[Your instructions]
As the answer, set down the lines below from the one containing "Nb 0 2.271 6.632" through the one containing "Nb 0 0 14.449", exactly and inclusively, and no others.

[Supplied information]
Relaxed structures: NbMo

Films of NbMo with (100) faces were cut to different thicknesses. Each has the bulk's composition, and bare surfaces. The in-plane lattice was held at the bulk's, and all atoms relaxed.

The (100) surface of NbMo (Cmmm), 4.8 Å film, relaxed in PBEsol (VASP):
6
Lattice="4.4841 0 0 0 4.5421 0 0 0 16.1925" pbc="T T F"
Nb 0 2.271 6.632
Mo 2.242 0 6.727
Nb 0 0 8.096
Mo 2.242 2.271 8.096
Mo 2.242 0 9.466
Nb 0 2.271 9.56

The (100) surface of NbMo (Cmmm), 6.4 Å film, relaxed in PBEsol (VASP):
8
Lattice="4.4841 0 0 0 4.5421 0 0 0 17.7888" pbc="T T F"
Nb 0 2.271 6.534
Mo 2.242 0 6.75
Mo 2.242 2.271 8.026
Nb 0 0 8.076
Nb 0 2.271 9.712
Mo 2.242 0 9.763
Mo 2.242 2.271 11.039
Nb 0 0 11.255

The (100) surface of NbMo (Cmmm), 8.0 Å film, relaxed in PBEsol (VASP):
10
Lattice="4.4841 0 0 0 4.5421 0 0 0 19.3851" pbc="T T F"
Nb 0 2.271 6.551
Mo 2.242 0 6.751
Nb 0 0 8.059
Mo 2.242 2.271 8.057
Mo 2.242 0 9.693
Nb 0 2.271 9.693
Nb 0 0 11.326
Mo 2.242 2.271 11.328
Mo 2.242 0 12.634
Nb 0 2.271 12.834

The (100) surface of NbMo (Cmmm), 9.6 Å film, relaxed in PBEsol (VASP):
12
Lattice="4.4841 0 0 0 4.5421 0 0 0 20.9814" pbc="T T F"
Nb 0 2.271 6.532
Mo 2.242 0 6.732
Mo 2.242 2.271 8.047
Nb 0 0 8.087
Nb 0 2.271 9.633
Mo 2.242 0 9.7
Nb 0 0 11.349
Mo 2.242 2.271 11.281
Mo 2.242 0 12.934
Nb 0 2.271 12.894
Mo 2.242 2.271 14.25
Nb 0 0 14.449
Relaxed crystal structures

FeNiGe (Cmcm), relaxed in r2SCAN:
{"group": "Cmcm", "cell": {"a": 3.655, "b": 8.339, "c": 4.903}, "sites": [["Fe", "4c", 0, 0.3062, 0.25], ["Ni", "4a", 0, 0, 0], ["Ge", "4c", 0, 0.6162, 0.25]]}

FeNiGe (P-62m), relaxed in r2SCAN:
{"group": "P-62m", "cell": {"a": 6.081, "c": 3.549}, "sites": [["Fe", "3g", 0.5889, 0, 0.5], ["Ni", "3f", 0.2511, 0, 0], ["Ge", "2c", "1/3", "2/3", 0], ["Ge", "1b", 0, 0, 0.5]]}

FeNiGe (Pnma), relaxed in r2SCAN:
{"group": "Pnma", "cell": {"a": 6.574, "b": 2.907, "c": 7.778}, "sites": [["Fe", "4c", 0.0344, 0.25, 0.6264], ["Ni", "4c", 0.1339, 0.25, 0.0902], ["Ge", "4c", 0.2823, 0.25, 0.3601]]}

MnCuGe (Pnma), relaxed in r2SCAN:
{"group": "Pnma", "cell": {"a": 6.037, "b": 3.877, "c": 7.256}, "sites": [["Mn", "4c", 0.031, 0.25, 0.6797], ["Cu", "4c", 0.1478, 0.25, 0.0486], ["Ge", "4c", 0.2512, 0.25, 0.3679]]}

MnCuGe (Cmcm), relaxed in r2SCAN:
{"group": "Cmcm", "cell": {"a": 3.847, "b": 8.58, "c": 5.034}, "sites": [["Mn", "4c", 0, 0.3054, 0.25], ["Cu", "4a", 0, 0, 0], ["Ge", "4c", 0, 0.6141, 0.25]]}

MnCuGe (P3m1), relaxed in r2SCAN:
{"group": "P3m1", "cell": {"a": 4.078, "c": 10.093}, "sites": [["Mn", "1a", 0, 0, 0], ["Ge", "1b", "1/3", "2/3", 0.0893], ["Cu", "1c", "2/3", "1/3", 0.1698], ["Mn", "1b", "1/3", "2/3", 0.3396], ["Ge", "1c", "2/3", "1/3", 0.4197], ["Cu", "1a", 0, 0, 0.5054], ["Mn", "1c", "2/3", "1/3", 0.6693], ["Cu", "1a", 0, 0, 0.7543], ["Ge", "1b", "1/3", "2/3", 0.8212]]}

MnCuGe (R3m), relaxed in r2SCAN:
{"group": "R3m", "cell": {"a": 4.071, "c": 40.177}, "sites": [["Mn", "3a", 0, 0, 0], ["Ge", "3a", 0, 0, 0.6897], ["Cu", "3a", 0, 0, 0.3766], ["Mn", "3a", 0, 0, 0.7525], ["Ge", "3a", 0, 0, 0.4393], ["Cu", "3a", 0, 0, 0.1273], ["Mn", "3a", 0, 0, 0.5023], ["Cu", "3a", 0, 0, 0.1891], ["Ge", "3a", 0, 0, 0.8756], ["Mn", "3a", 0, 0, 0.2504], ["Cu", "3a", 0, 0, 0.9383], ["Ge", "3a", 0, 0, 0.6234]]}
Relaxed point defects in Ir19Al17Si25 (Imm2)

Each is one defect in a periodic cell, named by the atoms that it adds and removes. Nearby atoms may have rearranged, and its site needn't be the most stable one. Unless it was free, the lattice is the bulk crystal's, which may come from another functional.

One Ir vacancy (Al17Ir18Si25), relaxed in r2SCAN:
60
Lattice="0 8.5102 0 -4.2587 -12.7653 -12.7043 -17.0349 -25.5305 -25.4086" pbc="T T T"
Ir -19.876 -34.041 -33.966
Al -19.162 -29.786 -33.885
Si -18.443 -32.659 -32.525
Si -18.443 -26.912 -32.525
Ir -17.035 -25.531 -31.091
Al -17.035 -27.657 -29.655
Al -17.035 -23.404 -29.655
Ir -17.035 -25.531 -28.237
Al -17.035 -21.275 -27.498
Si -15.652 -24.125 -26.801
Si -15.652 -18.426 -26.801
Ir -14.197 -25.531 -25.435
Al -14.902 -21.275 -25.417
Ir -12.776 -21.275 -24.023
Si -15.622 -18.398 -24.017
Si -15.622 -15.642 -24.017
Al -12.776 -17.02 -23.31
Si -14.155 -22.689 -22.603
Si -11.397 -22.689 -22.603
Si -14.155 -19.862 -22.603
Si -11.397 -19.862 -22.603
Ir -12.776 -18.44 -21.184
Al -10.649 -17.02 -21.18
Ir -12.776 -15.601 -21.184
Si -11.369 -19.894 -19.821
Si -11.369 -14.147 -19.821
Al -12.776 -17.02 -19.057
Si -9.92 -18.41 -18.342
Si -9.92 -15.631 -18.342
Ir -8.517 -14.185 -16.976
Al -10.648 -12.765 -16.965
Ir -8.517 -11.346 -16.976
Ir -11.356 -17.02 -16.94
Si -9.908 -15.619 -15.572
Si -7.126 -15.619 -15.572
Si -9.908 -9.912 -15.572
Si -7.126 -9.912 -15.572
Al -8.517 -12.765 -14.857
Ir -8.517 -8.51 -14.151
Si -5.642 -11.36 -14.097
Si -5.642 -5.661 -14.097
Ir -7.097 -12.765 -12.731
Al -8.517 -10.64 -12.734
Ir -4.259 -9.927 -12.655
Al -6.391 -8.51 -12.713
Ir -4.259 -7.093 -12.655
Al -8.517 -6.381 -12.734
Si -5.672 -5.633 -11.313
Si -5.672 -2.877 -11.313
Si -4.259 -8.51 -10.606
Ir -4.259 -4.255 -9.89
Ir -5.676 -8.51 -8.558
Al -4.259 -6.38 -8.499
Al -4.259 -2.13 -8.499
Ir -4.259 -4.255 -7.06
Al -4.259 0 -6.418
Si -2.856 -5.645 -5.637
Si -2.856 -2.866 -5.637
Al -2.128 0 -4.261
Ir -1.42 -4.255 -4.236

Relaxed structures: InGa3AlSb5

In InGa3AlSb5, every Sb atom was replaced by N, P or As. Each began in the structure of InGa3AlSb5, and the atoms and the lattice relaxed within its symmetry.

InGa3AlSb5 (R3m), relaxed in r2SCAN:
{"group": "R3m", "cell": {"a": 4.404, "c": 53.978}, "sites": [["Al", "3a", 0, 0, 0.5994], ["Ga", "3a", 0, 0, 0.2005], ["Ga", "3a", 0, 0, 0.8021], ["Ga", "3a", 0, 0, 0.9981], ["In", "3a", 0, 0, 0.3997], ["Sb", "3a", 0, 0, 0.1513], ["Sb", "3a", 0, 0, 0.3473], ["Sb", "3a", 0, 0, 0.5498], ["Sb", "3a", 0, 0, 0.7531], ["Sb", "3a", 0, 0, 0.9487]]}

InGa3AlSb5 (R3m), relaxed in PBEsol:
{"group": "R3m", "cell": {"a": 4.389, "c": 53.73}, "sites": [["Al", "3a", 0, 0, 0.4006], ["Ga", "3a", 0, 0, 0.0018], ["Ga", "3a", 0, 0, 0.1978], ["Ga", "3a", 0, 0, 0.7995], ["In", "3a", 0, 0, 0.6004], ["Sb", "3a", 0, 0, 0.0512], ["Sb", "3a", 0, 0, 0.247], ["Sb", "3a", 0, 0, 0.4503], ["Sb", "3a", 0, 0, 0.6527], ["Sb", "3a", 0, 0, 0.8488]]}

InGa3AlSb5 (R3m), relaxed in r2SCAN+D3(BJ):
{"group": "R3m", "cell": {"a": 4.38, "c": 53.703}, "sites": [["Al", "3a", 0, 0, 0.5994], ["Ga", "3a", 0, 0, 0.2005], ["Ga", "3a", 0, 0, 0.8022], ["Ga", "3a", 0, 0, 0.9981], ["In", "3a", 0, 0, 0.3997], ["Sb", "3a", 0, 0, 0.1513], ["Sb", "3a", 0, 0, 0.3473], ["Sb", "3a", 0, 0, 0.5498], ["Sb", "3a", 0, 0, 0.7531], ["Sb", "3a", 0, 0, 0.9487]]}

InGa3AlN5 (R3m), relaxed in r2SCAN:
{"group": "R3m", "cell": {"a": 3.227, "c": 39.867}, "sites": [["Al", "3a", 0, 0, 0.4014], ["Ga", "3a", 0, 0, 0.0045], ["Ga", "3a", 0, 0, 0.1963], ["Ga", "3a", 0, 0, 0.7983], ["In", "3a", 0, 0, 0.6007], ["N", "3a", 0, 0, 0.0536], ["N", "3a", 0, 0, 0.2444], ["N", "3a", 0, 0, 0.4486], ["N", "3a", 0, 0, 0.6551], ["N", "3a", 0, 0, 0.847]]}

InGa3AlN5 (R3m), relaxed in PBEsol:
{"group": "R3m", "cell": {"a": 3.227, "c": 39.842}, "sites": [["Al", "3a", 0, 0, 0.5986], ["Ga", "3a", 0, 0, 0.2017], ["Ga", "3a", 0, 0, 0.8036], ["Ga", "3a", 0, 0, 0.9956], ["In", "3a", 0, 0, 0.3993], ["N", "3a", 0, 0, 0.1529], ["N", "3a", 0, 0, 0.345], ["N", "3a", 0, 0, 0.5513], ["N", "3a", 0, 0, 0.7555], ["N", "3a", 0, 0, 0.9465]]}

InGa3AlP5 (R3m), relaxed in r2SCAN:
{"group": "R3m", "cell": {"a": 3.92, "c": 48.184}, "sites": [["Al", "3a", 0, 0, 0.4008], ["Ga", "3a", 0, 0, 0.0025], ["Ga", "3a", 0, 0, 0.1974], ["Ga", "3a", 0, 0, 0.7993], ["In", "3a", 0, 0, 0.6004], ["P", "3a", 0, 0, 0.0517], ["P", "3a", 0, 0, 0.2462], ["P", "3a", 0, 0, 0.45], ["P", "3a", 0, 0, 0.6533], ["P", "3a", 0, 0, 0.8483]]}

InGa3AlP5 (R3m), relaxed in PBEsol:
{"group": "R3m", "cell": {"a": 3.91, "c": 48.037}, "sites": [["Al", "3a", 0, 0, 0.5992], ["Ga", "3a", 0, 0, 0.2007], ["Ga", "3a", 0, 0, 0.8026], ["Ga", "3a", 0, 0, 0.9976], ["In", "3a", 0, 0, 0.3996], ["P", "3a", 0, 0, 0.1516], ["P", "3a", 0, 0, 0.3468], ["P", "3a", 0, 0, 0.5499], ["P", "3a", 0, 0, 0.7538], ["P", "3a", 0, 0, 0.9484]]}

InGa3AlAs5 (R3m), relaxed in r2SCAN:
{"group": "R3m", "cell": {"a": 4.07, "c": 49.982}, "sites": [["Al", "3a", 0, 0, 0.4007], ["As", "3a", 0, 0, 0.0517], ["As", "3a", 0, 0, 0.2464], ["As", "3a", 0, 0, 0.4499], ["As", "3a", 0, 0, 0.6531], ["As", "3a", 0, 0, 0.8484], ["Ga", "3a", 0, 0, 0.0024], ["Ga", "3a", 0, 0, 0.1976], ["Ga", "3a", 0, 0, 0.7993], ["In", "3a", 0, 0, 0.6004]]}

InGa3AlAs5 (R3m), relaxed in PBEsol:
{"group": "R3m", "cell": {"a": 4.064, "c": 49.874}, "sites": [["Al", "3a", 0, 0, 0.5993], ["As", "3a", 0, 0, 0.1515], ["As", "3a", 0, 0, 0.347], ["As", "3a", 0, 0, 0.55], ["As", "3a", 0, 0, 0.7535], ["As", "3a", 0, 0, 0.9484], ["Ga", "3a", 0, 0, 0.2007], ["Ga", "3a", 0, 0, 0.8024], ["Ga", "3a", 0, 0, 0.9977], ["In", "3a", 0, 0, 0.3996]]}

InGa3AlAs5 (R3m), relaxed in r2SCAN+D3(BJ):
{"group": "R3m", "cell": {"a": 4.05, "c": 49.75}, "sites": [["Al", "3a", 0, 0, 0.5993], ["As", "3a", 0, 0, 0.1516], ["As", "3a", 0, 0, 0.3469], ["As", "3a", 0, 0, 0.5501], ["As", "3a", 0, 0, 0.7536], ["As", "3a", 0, 0, 0.9483], ["Ga", "3a", 0, 0, 0.2007], ["Ga", "3a", 0, 0, 0.8025], ["Ga", "3a", 0, 0, 0.9976], ["In", "3a", 0, 0, 0.3996]]}

Relaxed structures: In2AlP2As

A uniaxial stress strained In2AlP2As along [010]. Positive strain is tensile. Indices refer to the conventional cell of the ordered crystal (Imm2). The atoms and the rest of the lattice relaxed, so that the only stress is the imposed one.

In2AlP2As (Imm2), -1% uniaxial strain along [010], relaxed in PBEsol (VASP):
{"group": "Imm2", "cell": {"a": 4.116, "b": 12.157, "c": 5.838}, "sites": [["Al", "2b", 0, 0.5, 0.99], ["As", "2a", 0, 0, 0.7241], ["In", "4d", 0, 0.1679, 0.0067], ["P", "4d", 0, 0.3403, 0.7613]]}

In2AlP2As (Imm2), -1% uniaxial strain along [010], relaxed in PBE (CP2K):
{"group": "Imm2", "cell": {"a": 4.173, "b": 12.323, "c": 5.925}, "sites": [["Al", "2b", 0, 0.5, 0.9891], ["As", "2a", 0, 0, 0.722], ["In", "4d", 0, 0.1676, 0.0068], ["P", "4d", 0, 0.341, 0.7626]]}

In2AlP2As (Imm2), -2% uniaxial strain along [010], relaxed in PBEsol (VASP):
{"group": "Imm2", "cell": {"a": 4.117, "b": 12.034, "c": 5.868}, "sites": [["Al", "2b", 0, 0.5, 0.0092], ["As", "2a", 0, 0, 0.2767], ["In", "4d", 0, 0.1678, 0.9924], ["P", "4d", 0, 0.3403, 0.2396]]}

In2AlP2As (Imm2), -2% uniaxial strain along [010], relaxed in PBE (CP2K):
{"group": "Imm2", "cell": {"a": 4.174, "b": 12.199, "c": 5.953}, "sites": [["Al", "2b", 0, 0.5, 0.0102], ["As", "2a", 0, 0, 0.2787], ["In", "4d", 0, 0.1675, 0.9923], ["P", "4d", 0, 0.341, 0.2382]]}

In2AlP2As (Imm2), -3% uniaxial strain along [010], relaxed in PBEsol (VASP):
{"group": "Imm2", "cell": {"a": 4.119, "b": 11.911, "c": 5.897}, "sites": [["Al", "2b", 0, 0.5, 0.0084], ["As", "2a", 0, 0, 0.2775], ["In", "4d", 0, 0.1676, 0.9915], ["P", "4d", 0, 0.3403, 0.2405]]}

In2AlP2As (Imm2), -3% uniaxial strain along [010], relaxed in PBE (CP2K):
{"group": "Imm2", "cell": {"a": 4.175, "b": 12.074, "c": 5.981}, "sites": [["Al", "2b", 0, 0.5, 0.9905], ["As", "2a", 0, 0, 0.7205], ["In", "4d", 0, 0.1674, 0.0085], ["P", "4d", 0, 0.341, 0.761]]}

In2AlP2As (Imm2), -3% uniaxial strain along [010], other dimensions held, relaxed in PBEsol (VASP):
{"group": "Imm2", "cell": {"a": 4.115, "b": 11.911, "c": 5.808}, "sites": [["Al", "2b", 0, 0.5, 0.0081], ["As", "2a", 0, 0, 0.278], ["In", "4d", 0, 0.1677, 0.9915], ["P", "4d", 0, 0.3403, 0.2405]]}

In2AlP2As (Imm2), -3% uniaxial strain along [010], other dimensions held, relaxed in PBE (CP2K):
{"group": "Imm2", "cell": {"a": 4.172, "b": 12.074, "c": 5.896}, "sites": [["Al", "2b", 0, 0.5, 0.0092], ["As", "2a", 0, 0, 0.2799], ["In", "4d", 0, 0.1674, 0.9915], ["P", "4d", 0, 0.341, 0.239]]}

Relaxed structures: Pb2ZrTiO6

Hydrostatic pressure was applied to Pb2ZrTiO6. The atoms and the lattice relaxed at each pressure.

Pb2ZrTiO6 (Pmm2), at 5 GPa, relaxed in r2SCAN (VASP):
{"group": "Pmm2", "cell": {"a": 4.002, "b": 7.924, "c": 4.185}, "sites": [["O", "1a", 0, 0, 0.5171], ["O", "1b", 0, 0.5, 0.5006], ["O", "1c", 0.5, 0, 0.9659], ["O", "1d", 0.5, 0.5, 0.997], ["O", "2h", 0.5, 0.262, 0.5093], ["Pb", "2g", 0, 0.2597, 0.8814], ["Ti", "1d", 0.5, 0.5, 0.4222], ["Zr", "1c", 0.5, 0, 0.4355]]}

Pb2ZrTiO6 (Pmm2), at 5 GPa, relaxed in PBEsol (Quantum ESPRESSO):
{"group": "Pmm2", "cell": {"a": 3.977, "b": 7.878, "c": 4.166}, "sites": [["O", "1a", 0, 0, 0.5204], ["O", "1b", 0, 0.5, 0.499], ["O", "1c", 0.5, 0, 0.9649], ["O", "1d", 0.5, 0.5, 0.9949], ["O", "2h", 0.5, 0.2618, 0.5097], ["Pb", "2g", 0, 0.2596, 0.8827], ["Ti", "1d", 0.5, 0.5, 0.4209], ["Zr", "1c", 0.5, 0, 0.4348]]}

Pb2ZrTiO6 (Pmm2), at 10 GPa, relaxed in r2SCAN (VASP):
{"group": "Pmm2", "cell": {"a": 3.969, "b": 7.868, "c": 4.12}, "sites": [["O", "1a", 0, 0, 0.518], ["O", "1b", 0, 0.5, 0.4967], ["O", "1c", 0.5, 0, 0.9621], ["O", "1d", 0.5, 0.5, 0.9892], ["O", "2h", 0.5, 0.2619, 0.5069], ["Pb", "2g", 0, 0.2598, 0.8899], ["Ti", "1d", 0.5, 0.5, 0.4237], ["Zr", "1c", 0.5, 0, 0.4364]]}

Pb2ZrTiO6 (Pmm2), at 10 GPa, relaxed in PBEsol (Quantum ESPRESSO):
{"group": "Pmm2", "cell": {"a": 3.942, "b": 7.82, "c": 4.103}, "sites": [["O", "1a", 0, 0, 0.5219], ["O", "1b", 0, 0.5, 0.4952], ["O", "1c", 0.5, 0, 0.9608], ["O", "1d", 0.5, 0.5, 0.987], ["O", "2h", 0.5, 0.2617, 0.5076], ["Pb", "2g", 0, 0.2597, 0.8912], ["Ti", "1d", 0.5, 0.5, 0.4222], ["Zr", "1c", 0.5, 0, 0.4348]]}

Pb2ZrTiO6 (Pmm2), at 15 GPa, relaxed in r2SCAN (VASP):
{"group": "Pmm2", "cell": {"a": 3.937, "b": 7.813, "c": 4.073}, "sites": [["O", "1a", 0, 0, 0.5197], ["O", "1b", 0, 0.5, 0.4936], ["O", "1c", 0.5, 0, 0.9591], ["O", "1d", 0.5, 0.5, 0.9834], ["O", "2h", 0.5, 0.2618, 0.5052], ["Pb", "2g", 0, 0.2597, 0.8965], ["Ti", "1d", 0.5, 0.5, 0.4248], ["Zr", "1c", 0.5, 0, 0.4356]]}

Pb2ZrTiO6 (Pmm2), at 15 GPa, relaxed in PBEsol (Quantum ESPRESSO):
{"group": "Pmm2", "cell": {"a": 3.908, "b": 7.764, "c": 4.058}, "sites": [["O", "1a", 0, 0, 0.5243], ["O", "1b", 0, 0.5, 0.4921], ["O", "1c", 0.5, 0, 0.9575], ["O", "1d", 0.5, 0.5, 0.9812], ["O", "2h", 0.5, 0.2616, 0.5062], ["Pb", "2g", 0, 0.2596, 0.8979], ["Ti", "1d", 0.5, 0.5, 0.4229], ["Zr", "1c", 0.5, 0, 0.4334]]}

[Output for this task]
Nb 0 2.271 6.632
Mo 2.242 0 6.727
Nb 0 0 8.096
Mo 2.242 2.271 8.096
Mo 2.242 0 9.466
Nb 0 2.271 9.56

The (100) surface of NbMo (Cmmm), 6.4 Å film, relaxed in PBEsol (VASP):
8
Lattice="4.4841 0 0 0 4.5421 0 0 0 17.7888" pbc="T T F"
Nb 0 2.271 6.534
Mo 2.242 0 6.75
Mo 2.242 2.271 8.026
Nb 0 0 8.076
Nb 0 2.271 9.712
Mo 2.242 0 9.763
Mo 2.242 2.271 11.039
Nb 0 0 11.255

The (100) surface of NbMo (Cmmm), 8.0 Å film, relaxed in PBEsol (VASP):
10
Lattice="4.4841 0 0 0 4.5421 0 0 0 19.3851" pbc="T T F"
Nb 0 2.271 6.551
Mo 2.242 0 6.751
Nb 0 0 8.059
Mo 2.242 2.271 8.057
Mo 2.242 0 9.693
Nb 0 2.271 9.693
Nb 0 0 11.326
Mo 2.242 2.271 11.328
Mo 2.242 0 12.634
Nb 0 2.271 12.834

The (100) surface of NbMo (Cmmm), 9.6 Å film, relaxed in PBEsol (VASP):
12
Lattice="4.4841 0 0 0 4.5421 0 0 0 20.9814" pbc="T T F"
Nb 0 2.271 6.532
Mo 2.242 0 6.732
Mo 2.242 2.271 8.047
Nb 0 0 8.087
Nb 0 2.271 9.633
Mo 2.242 0 9.7
Nb 0 0 11.349
Mo 2.242 2.271 11.281
Mo 2.242 0 12.934
Nb 0 2.271 12.894
Mo 2.242 2.271 14.25
Nb 0 0 14.449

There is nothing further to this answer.